Re: [PATCH v5 05/15] KVM: nVMX: Let userspace set nVMX MSR to any _host_ supported value

From: Sean Christopherson
Date: Thu Nov 10 2022 - 11:08:17 EST


On Thu, Nov 10, 2022, Yu Zhang wrote:
> > > BTW, I found my previous understanding of what vmx_adjust_secondary_exec_control()
> > > currently does was also wrong. It could also be used for EXITING controls. And
> > > for such flags(e.g., SECONDARY_EXEC_RDRAND_EXITING), values for the nested settings
> > > (vmx->nested.msrs.secondary_ctls_high) and for the L1 execution controls(*exec_control)
> > > could be opposite. So the statement:
> > > "1> For now, what vmx_adjust_secondary_exec_control() does, is to enable/
> > > disable a feature in VMX MSR(and nVMX MSR) based on cpuid changes."
> > > is wrong.
> >
> > No, it's correct. The EXITING controls are just inverted feature flags. E.g. if
> > RDRAND is disabled in CPUID, KVM sets the EXITING control so that KVM intercepts
> > RDRAND in order to inject #UD.
> >
> > [EXIT_REASON_RDRAND] = kvm_handle_invalid_op,
> >
>
> Well, suppose
> - cpu_has_vmx_rdrand() is true;
> - meanwhile guest_cpuid_has(vcpu, X86_FEATURE_RDRAND) is false.
>
> And then, what vmx_adjust_secondary_exec_control() currently does is:
> 1> keep the SECONDARY_EXEC_RDRAND_EXITING set in L1 secondary proc-
> based execution control.
> 2> and then clear the SECONDARY_EXEC_RDRAND_EXITING in the high bits
> of IA32_VMX_PROCBASED_CTLS2 MSR for nested by
> vmx->nested.msrs.secondary_ctls_high &= ~control;
> That means for L1 VMM, SECONDARY_EXEC_RDRAND_EXITING must be cleared
> in its(VMCS12's) secondary proc-based VM-execution control, even when
> rdrand is disabled in L1's and L2's CPUID.

Again, it is _userspace's_ responsibility to provide a sane, consistent CPU model
to the guest.

> I wonder, for native environment, if an instruction is not supported,
> will the allowed 1-setting for its corresponding exiting feature in
> IA32_VMX_PROCBASED_CTLS2 MSR be set, or be cleared? Maybe it should
> be cleared, and executing such instruction in non-root will just get
> a #UD directly instead of triggering a VM-Exit?

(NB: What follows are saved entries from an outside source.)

monoclinic Gd2MoO6 by r2SCAN -> mean atomic volume 13 Å³ per atom
ordered In0.75Ga0.25Sb (P-43m) by r2SCAN+rVV10 -> net magnetization 0.0 μB/atom
TaMo5N9 (Cm) by r2SCAN -> density 7.92 g/cm³, decomposition energy (negative if stable) -8 meV atom⁻¹, cohesive energy per atom 5.94 eV per atom, density of states at the Fermi level 0.16 per eV per atom
CoTa2F12·2H2O (P1) by r2SCAN+rVV10 -> density 4.27 g/cm³, decomposition energy (negative if stable) 32 meV atom⁻¹, cohesive energy per atom 4.88 eV per atom
SrNbO3 (P21/c) by r2SCAN -> net magnetization 0.0 μB/atom
Co7MnAu8O16 (C2/m) by r2SCAN+U (remark: the magnetic order is undecided) -> net magnetization 0.1 μB/atom
sodium hexafluoroniobate(V) (R-3) by G0W0@r2SCAN -> calculated G₀W₀ quasiparticle band gap 10.14 eV
Fe2NiRhSbAs7 (P1) by r2SCAN -> ΔE_f -0.2 eV per atom
CaBi7Cu7TcO8Se8 (Pm) by r2SCAN -> calculated band gap 0.3 eV
KMnS2 (Pnma) by r2SCAN -> modulus of elasticity in shear 18 GPa, Young's modulus of elasticity 46 GPa
Ca5O4S (R-3m) by r2SCAN -> ΔE_f -3.0 eV per atom
WTe2 (C2/m) by r2SCAN+rVV10 -> density 9.17 g/cm³, decomposition energy (negative if stable) -69 meV atom⁻¹, cohesive energy per atom 4.55 eV per atom, density of states at the Fermi level 0.15 per eV per atom [measured: WTe2 (orthorhombic, Pmn21): density 9.44 g/cm³]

For any reasonable interpretation of the SDM, it's a moot point. The SDM doesn't
call out these scenarios for instructions like RDTSCP because they're nonsensical,
but for other instructions that can be trapped by the hypervisor and can take a
#UD when they're supported, the #UD is prioritized of the VM-Exit. E.g. VMX
instructions have pseudocode like:

IF not in VMX operation
THEN #UD;
ELSIF in VMX non-root operation
THEN VM exit;

In other words, if the CPU doesn't recognize an instruction, it will generate a
#UD without getting to the (presumed) microcode flow that checks for VM-Exit.